It’s been a gorgeous New Hampshire June morning, after 3 days of clouds and cool intermittent showers in the lakes region here. I’ve happily busied myself inside, cleaning the log cabin that will be the summer residence of 10 of my brothers and several visitors, as this Camp Marist property prepares to kick off it’s 58th season, June 24th , when some 200+ campers, ages 6-16 arrive “for the best summer of your life,” as the camp slogan goes.
In between scrubbing the rust rings out of toilets and “Murphy’s soaping” the furniture, I’ve been swimming with six of the younger staff who have also arrived two weeks early to take a Red Cross life guard training course. Two of them are strong swimmers, accredited by Australian and English lifeguarding associations. They are taking the American course for the first time along with the others. I’m recertifying my expiring credentials, trying to keep up with young adults, some 40 years my junior. It’s been a physical challenge for me. Almost makes me swear off the ice cream and potato chips that have padded this body over the past year. Considering the area’s several superb ice cream stands, that isn’t likely…I’ll take the short term suffering; “life is too short, etc. The lake has been New Hampshire frigid these early summer days, especially as the unsettled weather has kept the temperatures from reaching beyond the lower 70’s. Not exactly beach weather. Still, so far, so good, after a week on such concrete tasks as cleaning and nearly completing the professional lifesaver’s course. And, I know the summer will get better… Our advertising promises it!!
As such preparations have taken place in this corner of the Marist world, the past weekend also saw the U. S. Province’s Jubilee celebration of 15 of my brothers, feted for their generous service of the church through their sharing of the life and ministry of the Marist Brothers over the last 60, 50 and 25 years. I’ve heard it was quite the evening, as family and friends joined them and other Marists for a joyful Mass of Thanksgiving and a wonderful meal afterwards. It’s always worthwhile to recount and enjoy such lives well lived, before we ultimately do so for individuals at a wake service or a funeral. I’m sure they heard our affirmation and appreciation for the individuals they are and their lives among us. “Deo Gratias“ and “Ad multos annos” I pray for these men who have so graciously given of themselves to young people in the United States and worldwide. Personally, it’s been a pleasure and a privilege to know and live with most of these “survivors and superheroes” of the groups of ’47, ’57 and ’82.

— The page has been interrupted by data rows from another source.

Computed values

At the r2SCAN level, Sc$_{6}$Ni$_{2}$Pd$_{5}$Al$_{16}$ in I4/mmm, tetragonal shows a bulk elastic modulus of 123 GPa.
At the r2SCAN level, Co2Ir3 in R-3m shows a bulk elastic modulus of 301 GPa.
At the r2SCAN level, ScHf$_{9}$N$_{12}$ in P2/m, monoclinic shows a bulk elastic modulus of 229 GPa.
At the r2SCAN+rVV10 level, MgCd2Te3 in Cc shows a bulk elastic modulus of 41 GPa.
At the r2SCAN level, Hf$_{6}$BiTe in P4/mmm, tetragonal shows a bulk elastic modulus of 115 GPa.
At the r2SCAN level, K$_{2}$Na$_{2}$BaSrO$_{4}$ in P$\bar{3}$m1, trigonal shows a bulk elastic modulus of 40 GPa.
According to r2SCAN, Ni$_{5}$Ta$_{3}$O$_{12}$ in R3c, rhombohedral has a bulk elastic modulus of 183 GPa.
According to r2SCAN, Cu$_{2}$ZnO$_{2}$ in P3$_{1}$21, trigonal has a bulk elastic modulus of 108 GPa.
At the r2SCAN+rVV10 level, K$_{3}$BiO in P2$_{1}$/m, monoclinic shows a bulk elastic modulus of 15 GPa.
At the r2SCAN+rVV10 level, Cu2CdGeSe2S2 in C2 shows a bulk elastic modulus of 74 GPa.
At the r2SCAN level, KCo$_{2}$P$_{2}$ in I4/mmm, tetragonal shows a bulk elastic modulus of 63 GPa.
According to r2SCAN+rVV10, Ca3TeSeS in P3m1 has a bulk elastic modulus of 52 GPa.
According to r2SCAN, Pt$_{2}$Zn$_{5}$Al in P4/mmm, tetragonal has a bulk elastic modulus of 153 GPa.
At the r2SCAN level, NaSrPaZrO$_{6}$ in P$\bar{1}$, triclinic shows a bulk elastic modulus of 123 GPa.
According to LDA, Nb$_{4}$AuC$_{3}$ in P6$_{3}$/mmc, hexagonal has a bulk elastic modulus of 266 GPa.
At the r2SCAN level, NbV$_{3}$O$_{10}$ in P2$_{1}$, monoclinic shows a bulk elastic modulus of 36 GPa.
At the r2SCAN level, CaMgPd in Pnma, orthorhombic shows a bulk elastic modulus of 55 GPa.
According to r2SCAN+rVV10, CuInTeS in I2$_{1}$2$_{1}$2$_{1}$, orthorhombic has a bulk elastic modulus of 62 GPa.
According to PBEsol, Mn$_{15}$Ni$_{47}$BeB in Imm2, orthorhombic has a bulk elastic modulus of 206 GPa.
At the r2SCAN+rVV10 level, Ba$_{2}$HfSnO$_{6}$ in Fm$\bar{3}$m, cubic shows a bulk elastic modulus of 171 GPa.
According to r2SCAN, Mo$_{13}$N$_{18}$ in P$\bar{6}$2m, hexagonal has a bulk elastic modulus of 326 GPa.
According to r2SCAN, Sr$_{7}$GeN$_{6}$ in Pbcn, orthorhombic has a bulk elastic modulus of 67 GPa.
At the r2SCAN level, LaCu$_{2}$AlSe$_{4}$ in P3$_{1}$21, trigonal shows a bulk elastic modulus of 62 GPa.
According to r2SCAN, Ba3NTe in Cmcm has a bulk elastic modulus of 22 GPa.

Praying about them earlier in the day put me in a reflective mood about “lives well lived,” and what makes a life “worthwhile” amid the daily scrubbing and struggles to keep our head above the water. Painfully aware these days that I am growing older, and that my mortality has rocketed much nearer than when I was 18 (see paragraph two above), I reflected upon questions that all of us might do well to answer, at least to our own satisfaction, by the end of our lives. I offer them to you here…for your summer existential reflections…
Some might ask, “Who or what is it that makes my life worth dying for?” Others might ask, “Who or what is it that makes my life worth living for?” “For what would I give my life?” or even try to answer Jesus’ questions, “What profit would there be for one to gain the whole world and forfeit his life? Or what can one give in exchange for his life?” (Matthew 16: 26) The men whose lives we celebrated last week have given their answers. What say you?